Schumer’s growing success makes sense. Tina Fey and Amy Poehler’s strong, neurotic and sympathetic characters on “30 Rock” and “Parks and Rec” certainly made room for her to not only exist but thrive in primetime alongside fellow Comedy Central stars Ilana Glazer and Abbi Jacobson of “Broad City.” While Fey and Poehler had to contend with questions about if women can be funny (in the 21st century!), Schumer and the “Broad City” girls are subverting and expanding preconceived notions of how women can be funny — scatalogical jokes, stoner humor and “pegging” are not off limits.

Still, if we look at the landscape of women writing and/or starring in their own scripted comedies on television, it is incredibly limited. The lanscape is still incredibly white and, as the tide turns towards Schumer-style comedy, the danger is of TV comedy becoming — or is that remaining? — incredibly homogenous. “Jane the Virgin,” “Fresh Off the Boat” and “Black-ish” are doing great things. And breakout shows like “Empire” and Mara Brock Akil’s popular BET melodrama “Being Mary Jane” continue to prove that diverse casts can garner high ratings numbers. The success of primetime dramas like these (and “Scandal” and “How to Get Away With Murder”) suggests that TV diversity is increasing — but not in all genres.

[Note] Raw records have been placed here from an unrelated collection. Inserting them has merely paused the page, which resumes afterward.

Cu1 -0.00060 -0.00002 -0.00013
Cu2 -0.00174 -0.00159 0.00091
Ga1 -0.00826 -0.01670 -0.01568
Ga2 -0.00243 -0.00285 0.00185

Cl10 moved by 0.01500 0.00000 0.00000
Li1 0.00225 -0.00412 0.00300
Li2 0.00330 0.00201 0.00182
Cl1 -0.00385 -0.00107 0.00114
Cl2 0.00169 0.00114 -0.00225
Cl3 0.01790 -0.00564 -0.00312
Cl4 0.00156 0.00067 0.00073
Cl5 -0.00231 0.00435 -0.00182
Cl6 0.00779 0.00825 0.00151
Cl7 0.00349 0.00055 0.00339
Cl8 0.00086 0.00173 -0.00105
Cl9 0.00066 -0.00077 -0.00066
Cl10 -0.07739 0.00177 0.02953
Cl11 0.00085 -0.00197 -0.00210
Cl12 -0.00212 0.00027 -0.00092
Cr1 0.04865 -0.00418 -0.03124
Cr2 -0.00188 -0.00295 -0.00124
Cu1 -0.00016 0.00049 -0.00039
Cu2 0.00099 -0.00106 -0.00021
Ga1 -0.00013 0.00001 0.00292
Ga2 -0.00214 0.00052 0.00093

Cl10 moved by -0.01500 0.00000 0.00000
Li1 -0.00392 0.00416 -0.00230
Li2 -0.00276 -0.00302 -0.00094
Cl1 0.00314 -0.00047 -0.00142
Cl2 -0.00092 -0.00116 0.00265
Cl3 -0.01618 0.00517 0.00150
Cl4 -0.00225 0.00032 -0.00026
Cl5 0.00320 -0.00217 0.00327
Cl6 -0.00838 -0.00931 -0.00196
Cl7 -0.00267 0.00039 -0.00339
Cl8 0.00086 0.00154 -0.00043
Cl9 0.00079 -0.00080 -0.00029
Cl10 0.07570 -0.00305 -0.02823
Cl11 -0.00146 0.00088 0.00313
Cl12 -0.00213 0.00053 -0.00088
Cr1 -0.04682 0.00542 0.02938
Cr2 0.00182 0.00247 0.00010
Cu1 -0.00068 -0.00007 0.00003
Cu2 0.00094 -0.00089 -0.00039
Ga1 -0.00031 -0.00015 0.00213
Ga2 0.00199 0.00025 -0.00173

Cl10 moved by -0.00719 0.01316 0.00000
Li1 -0.00469 0.00813 -0.00457
Li2 -0.00025 -0.00041 0.00108
Cl1 -0.00136 0.00142 0.00426
Cl2 0.00063 0.00013 0.00013
Cl3 -0.00917 0.00823 -0.00057
Cl4 -0.00112 -0.00115 0.00018
Cl5 0.00414 0.00118 -0.00228
Cl6 0.00219 0.00943 -0.00065
Cl7 -0.00019 -0.00001 -0.00101
Cl8 0.00040 0.00178 0.00008
Cl9 0.00090 -0.00060 -0.00016
Cl10 0.03892 -0.04323 -0.01719
Cl11 -0.00282 0.00105 0.00468
Cl12 -0.00202 0.00010 -0.00055
Cr1 -0.02912 0.01062 0.01620
Cr2 0.00214 0.00332 0.00141
Cu1 -0.00020 -0.00023 0.00012
Cu2 0.00096 -0.00095 -0.00107
Ga1 -0.00010 -0.00009 0.00170
Ga2 0.00074 0.00129 -0.00177

Cl10 moved by 0.00719 -0.01316 0.00000
Li1 0.00326 -0.00853 0.00577
Li2 0.00083 -0.00068 -0.00021
Cl1 0.00056 -0.00301 -0.00457
Cl2 0.00015 -0.00012 0.00023
Cl3 0.01122 -0.00846 -0.00116
Cl4 0.00032 0.00221 0.00043
Cl5 -0.00323 0.00099 0.00362
Cl6 -0.00298 -0.01091 0.00022
Cl7 0.00097 0.00094 0.00095
Cl8 0.00131 0.00149 -0.00154
Cl9 0.00054 -0.00096 -0.00078
Cl10 -0.03871 0.04215 0.01618
Cl11 0.00214 -0.00214 -0.00355
Cl12 -0.00223 0.00069 -0.00124
Cr1 0.02899 -0.00895 -0.01614
Cr2 -0.00231 -0.00383 -0.00250
Cu1 -0.00063 0.00066 -0.00049
Cu2 0.00098 -0.00100 0.00048
Ga1 -0.00034 -0.00006 0.00334
Ga2 -0.00089 -0.00049 0.00095

Cl10 moved by -0.00291 -0.00164 0.01462
Li1 -0.00014 -0.00230 0.00657
Li2 0.00035 -0.00147 0.00408
Cl1 -0.00205 0.00327 0.00600
Cl2 -0.00261 -0.00140 0.00521
Cl3 -0.00005 0.00304 -0.00773
Cl4 0.00010 0.00102 0.00033
Cl5 -0.00127 -0.00499 0.00868
Cl6 -0.00306 -0.00408 -0.00549
Cl7 0.00682 0.00077 0.00506
Cl8 -0.00064 0.00188 0.00197
Cl9 0.00144 0.00011 0.00133
Cl10 0.04185 0.00090 -0.06896
Cl11 -0.00337 0.00137 0.00607
Cl12 -0.00158 -0.00064 0.00086
Cr1 -0.03842 0.00141 0.04003
Cr2 0.00277 0.00239 0.00570
Cu1 -0.00041 -0.00055 -0.00113
Cu2 0.00093 -0.00084 -0.00233
Ga1 0.00042 -0.00014 -0.00207
Ga2 -0.00113 0.00027 -0.00420

Cl10 moved by 0.00291 0.00164 -0.01462
Li1 -0.00136 0.00212 -0.00565
Li2 0.00023 0.00043 -0.00317
Cl1 0.00131 -0.00489 -0.00631
Cl2 0.00328 0.00130 -0.00469
Cl3 0.00173 -0.00332 0.00615
Cl4 -0.00077 -0.00003 0.00023
Cl5 0.00232 0.00730 -0.00754
Cl6 0.00235 0.00280 0.00504
Cl7 -0.00590 0.00017 -0.00503
Cl8 0.00235 0.00139 -0.00342
Cl9 0.00001 -0.00167 -0.00226
Cl10 -0.04362 -0.00213 0.06945
Cl11 0.00266 -0.00237 -0.00492
Cl12 -0.00267 0.00143 -0.00264
Cr1 0.04028 -0.00002 -0.04133
Cr2 -0.00289 -0.00287 -0.00683
Cu1 -0.00044 0.00098 0.00072
Cu2 0.00101 -0.00111 0.00173
Ga1 -0.00085 0.00000 0.00708
Ga2 0.00095 0.00050 0.00339

Cl11 moved by 0.01500 0.00000 0.00000
Li1 0.00412 -0.00497 0.00308
Li2 0.00438 -0.00151 -0.00334
Cl1 -0.00022 -0.00112 -0.00112
Cl2 0.00579 -0.00012 0.00075
Cl3 0.00162 0.00150 -0.00349
Cl4 -0.00026 0.00072 -0.00024
Cl5 0.00035 0.00122 0.00020
Cl6 0.00231 -0.00127 0.00294
Cl7 0.01624 0.00558 0.00107
Cl8 0.00179 0.00148 -0.00229
Cl9 0.00029 -0.00157 -0.00084
Cl10 0.00169 -0.00298 -0.00362
Cl11 -0.05744 -0.02778 0.02290
Cl12 -0.00295 0.00148 -0.00261
Cr1 -0.00062 -0.00003 0.00165
Cr2 -0.00060 0.00079 0.00069
Cu1 -0.00044 0.00020 0.00055
Cu2 0.00086 -0.00109 0.00024
Ga1 0.00040 0.00342 0.00567
Ga2 0.02266 0.02607 -0.02221

Cl11 moved by -0.01500 0.00000 0.00000
Li1 -0.00574 0.00530 -0.00254
Li2 -0.00331 0.00035 0.00375
Cl1 -0.00058 -0.00048 0.00081
Cl2 -0.00503 0.00034 -0.00035
Cl3 0.00013 -0.00178 0.00184
Cl4 -0.00058 0.00034 0.00088
Cl5 0.00054 0.00098 0.00114
Cl6 -0.00298 0.00005 -0.00342
Cl7 -0.01551 -0.00490 -0.00108
Cl8 -0.00006 0.00179 0.00078
Cl9 0.00115 0.00000 -0.00010
Cl10 -0.00063 0.00141 0.00260
Cl11 0.05649 0.02772 -0.02186
Cl12 -0.00132 -0.00068 0.00080
Cr1 -0.00004 0.00149 -0.00116
Cr2 0.00056 -0.00124 -0.00174
Cu1 -0.00040 0.00023 -0.00091
Cu2 0.00107 -0.00086 -0.00082
Ga1 -0.00077 -0.00353 -0.00058
Ga2 -0.02300 -0.02653 0.02196

Cl11 moved by -0.00719 0.01316 0.00000
Li1 -0.00361 0.00330 -0.00338
Li2 -0.00658 0.00140 0.00320
Cl1 -0.00012 -0.00095 -0.00100
Cl2 -0.00264 0.01595 0.00147
Cl3 0.00198 0.00134 -0.00358
Cl4 -0.00027 0.00079 -0.00034
Cl5 0.00015 0.00100 0.00006
Cl6 -0.00284 -0.00058 -0.00343
Cl7 -0.00256 0.00482 0.00053
Cl8 0.00222 0.00155 -0.00308
Cl9 0.00017 -0.00152 -0.00085
Cl10 -0.00126 0.00118 0.00249
Cl11 0.00321 -0.06503 0.02405
Cl12 -0.00291 0.00118 -0.00216
Cr1 0.00074 0.00087 0.00154
Cr2 -0.00066 -0.00091 0.00094
Cu1 -0.00044 0.00020 0.00064
Cu2 0.00083 -0.00100 0.00033
Ga1 0.00299 0.00217 0.00562
Ga2 0.01157 0.03422 -0.02305

Cl11 moved by 0.00719 -0.01316 0.00000
Li1 0.00169 -0.00270 0.00362
Li2 0.00726 -0.00243 -0.00250
Cl1 -0.00068 -0.00066 0.00070
Cl2 0.00322 -0.01615 -0.00106
Cl3 -0.00020 -0.00164 0.00193
Cl4 -0.00057 0.00026 0.00098
Cl5 0.00075 0.00120 0.00127
Cl6 0.00218 -0.00067 0.00300
Cl7 0.00358 -0.00378 -0.00056
Cl8 -0.00049 0.00172 0.00159
Cl9 0.00127 -0.00006 -0.00009
Cl10 0.00235 -0.00275 -0.00357
Cl11 -0.00274 0.06420 -0.02304
Cl12 -0.00135 -0.00037 0.00034
Cr1 -0.00140 0.00060 -0.00105
Cr2 0.00061 0.00045 -0.00199
Cu1 -0.00040 0.00023 -0.00100
Cu2 0.00110 -0.00095 -0.00092
Ga1 -0.00342 -0.00225 -0.00052
Ga2 -0.01277 -0.03426 0.02285

Cl11 moved by -0.00291 -0.00164 0.01462
Li1 -0.00061 -0.00071 0.00299
Li2 -0.00170 -0.00040 0.00383
Cl1 -0.00129 -0.00005 0.00272
Cl2 -0.00035 -0.00420 -0.00389
Cl3 -0.00071 -0.00310 0.00394
Cl4 -0.00081 -0.00003 0.00184
Cl5 0.00115 0.00084 0.00236
Cl6 0.00335 -0.00147 0.00485
Cl7 -0.00547 -0.00238 -0.00409
Cl8 -0.00240 0.00204 0.00444
Cl9 0.00149 0.00026 0.00084
Cl10 -0.00205 0.00266 0.00521
Cl11 0.03603 0.05365 -0.05176
Cl12 0.00007 -0.00231 0.00292
Cr1 -0.00024 0.00119 -0.00372
Cr2 0.00064 0.00001 -0.00449
Cu1 -0.00042 0.00022 -0.00248
Cu2 0.00109 -0.00080 -0.00230
Ga1 -0.00431 -0.00705 -0.00312
Ga2 -0.02346 -0.03835 0.03990

Cl11 moved by 0.00291 0.00164 -0.01462
Li1 -0.00110 0.00103 -0.00245
Li2 0.00260 -0.00072 -0.00321
Cl1 0.00049 -0.00156 -0.00301
Cl2 0.00113 0.00424 0.00425
Cl3 0.00252 0.00289 -0.00568
Cl4 -0.00003 0.00108 -0.00120
Cl5 -0.00025 0.00136 -0.00102
Cl6 -0.00407 0.00025 -0.00532
Cl7 0.00629 0.00333 0.00402
Cl8 0.00408 0.00124 -0.00587
Cl9 -0.00005 -0.00183 -0.00177
Cl10 0.00318 -0.00431 -0.00631
Cl11 -0.03577 -0.05266 0.05254
Cl12 -0.00429 0.00307 -0.00469
Cr1 -0.00042 0.00026 0.00419
Cr2 -0.00069 -0.00046 0.00343
Cu1 -0.00042 0.00021 0.00210
Cu2 0.00085 -0.00115 0.00172
Ga1 0.00382 0.00678 0.00829
Ga2 0.02211 0.03694 -0.04003

Cl12 moved by 0.01500 0.00000 0.00000
Li1 -0.00102 0.00016 -0.00024
Li2 0.00045 -0.00049 -0.00020
Cl1 -0.00018 0.00060 -0.00234
Cl2 -0.00001 0.00087 0.00055
Cl3 0.00073 -0.00033 -0.00030
Cl4 0.00037 0.00017 0.00162
Cl5 0.00021 0.00071 0.00005
Cl6 -0.00018 -0.00065 0.00025
Cl7 0.00163 0.00071 0.00116
Cl8 0.01605 -0.00455 -0.00277
Cl9 0.01174 0.00216 0.00111
Cl10 0.00054 -0.00066 0.00008
Cl11 -0.00113 -0.00189 0.00243
Cl12 -0.08217 0.02221 -0.01819
Cr1 -0.00022 0.00073 -0.00077
Cr2 -0.00017 0.00012 -0.00130
Cu1 -0.00077 0.00019 0.00007
Cu2 0.01847 0.02651 -0.00798
Ga1 0.03543 -0.04345 0.02972
Ga2 0.00021 -0.00312 -0.00297

Cl12 moved by -0.01500 0.00000 0.00000
Li1 -0.00063 -0.00002 0.00089
Li2 0.00008 -0.00064 0.00101
Cl1 -0.00060 -0.00220 0.00204
Cl2 0.00076 -0.00087 -0.00017
Cl3 0.00103 0.00003 -0.00131
Cl4 -0.00120 0.00087 -0.00093
Cl5 0.00070 0.00149 0.00129
Cl6 -0.00047 -0.00058 -0.00066
Cl7 -0.00080 0.00022 -0.00119
Cl8 -0.01452 0.00817 0.00136
Cl9 -0.01027 -0.00394 -0.00207
Cl10 0.00053 -0.00090 -0.00108
Cl11 0.00050 0.00078 -0.00141
Cl12 0.07855 -0.02177 0.01671
Cr1 -0.00043 0.00074 0.00124
Cr2 0.00011 -0.00056 0.00023
Cu1 -0.00006 0.00023 -0.00046
Cu2 -0.01689 -0.02984 0.00781
Ga1 -0.03607 0.04492 -0.02545
Ga2 -0.00034 0.00389 0.00212

Cl12 moved by -0.00719 0.01316 0.00000
Li1 -0.00045 0.00006 0.00169
Li2 -0.00002 -0.00079 0.00180
Cl1 0.00201 0.00104 -0.00540
Cl2 0.00119 -0.00159 -0.00054
Cl3 0.00103 0.00021 -0.00172
Cl4 -0.00101 0.00073 -0.00074
Cl5 0.00018 0.00220 0.00309
Cl6 -0.00044 -0.00039 -0.00152
Cl7 -0.00202 0.00019 -0.00276
Cl8 -0.01185 0.01791 0.00105
Cl9 -0.00402 0.01552 -0.00202
Cl10 0.00042 -0.00119 -0.00177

If we’re strictly talking about scripted comedy shows executive produced, written by, and starring a woman of color, there are currently only two network shows that meet that criteria: “Cristela” and “The Mindy Project.” Last year, Cristela Alonzo made history when she became the first Latina to create, produce, write and star in her own primetime comedy. The sitcom premiered on ABC with strong numbers, but gradually fell in the ratings and received criticism for being too stereotypically “Mexican” — it likely won’t return for a second season. Meanwhile, “The Mindy Project,” created by Indian-American Mindy Kaling, is in television limbo too. After a cliffhanger ending in March, the show has yet to be renewed, and rumors are swirling that it might also be cancelled.

If “The Mindy Project” and “Cristela” go, there might be no women of color at the helms of comedy TV shows next year — and possibly for some time. There has, of course, been a long history of women comics of color playing the sidekick or the best friend on comedy shows, but rarely at the forefront of a series. And if they are the stars, rarely do they also enjoy creative control. A few mined from the past are Margaret Cho’s 1994 sitcom “All-American Girl,” black “SNL” alum Ellen Cleghorne’s 1995 sitcom “Cleghorne!,” and Wanda Sykes’ “Wanda At Large,” which aired for two seasons in 2003. All were cancelled early.

Today, who are the non-white comediennes being groomed for their own Amy Schumer moment? There are people who should have gotten their own shows years ago, like Aisha Tyler. Maya Rudolph, who shined on “SNL” and “Up All Night,” hasn’t had her variety show pilot for NBC picked up. Issa Rae, creator of the webseries “The Adventures of An Awkward Black Girl,” has been anointed the “black Tina Fey,” but we’re still waiting for updates on her HBO pilot “Insecure.”

There’s a reason why the comedy “it girl” is always white, because whiteness is the default. These “it girls” are sold as different or subversive — for years on “30 Rock,” we were asked to suspend disbelief and think of Liz Lemon as plain and “chubby.” Now we’re supposed to think of Schumer the same way. The dangers of these comedy “it girls” (through no fault of their own) is that they tend to become representative of some larger idea that, in fact, is not representative at all. This continues to happen with Fey, a white feminist hero who has in fact been consistently alienating to other groups of women (her transgressions include numerous rape jokes, transphobic jokes and the use of blackface during her tenures at “SNL” and “30 Rock.” Not to mention the strange and unnecessary Native American subplot on “Unbreakable Kimmy Schmidt.”

But this isn’t simply about black, brown, Latina, and Asian women not being able to relate or see themselves as those comedy “it girls” — “seeing yourself” in media is not the only criterion for being able to connect with a movie or a TV show. The new feminist and political energy of this current moment in female comedy is exciting, but there is also the “70 cents to a dollar” effect — misogyny and sexism affect all women, but they affect us in very different ways, and sometimes that’s not always reflected. White women get paid 78 cents for every dollar a white man makes, for example, but black women earn 64 cents and Latina women earn just 53 cents compared to that same white-male standard. By the same token, a white female comic can own her sexuality very differently from a black one.

Conversations about diversity, especially diversity on TV, always have the tendency to go in circles. The same obvious point is returned to over and over again: We need more people of color creating and starring in content. We need more than one “black Tina Fey.” That’s a given. But what’s perhaps more interesting to explore here isn’t where the women of color are, but if there’s any room truly being made for them in this distinctive moment.

What’s great about Schumer is that she stands as a reminder that many kinds of female comics can exist and thrive at one time. She may be dubbed the new “it girl,” but more importantly, she’s a reminder that there’s more out there than Fey and Poehler. And, therefore, there’s more out there than Schumer. Jacobson and Glazer were discovered via the web, as was Rae, and currently there is an untapped well of comedic talent that needs more exposure — series like Cecile Emeke’s “Ackee and Saltfish” or Sam Bailey’s “You’re So Talented.” While the media tends to choose one “it girl” to focus on at a time, perhaps the most exhilarating thing about the growing success of women in comedy is that soon they will not be put on impossible pedestals. But until that happens, it remains to be seen if women of color in TV comedy will get the kind of attention they deserve.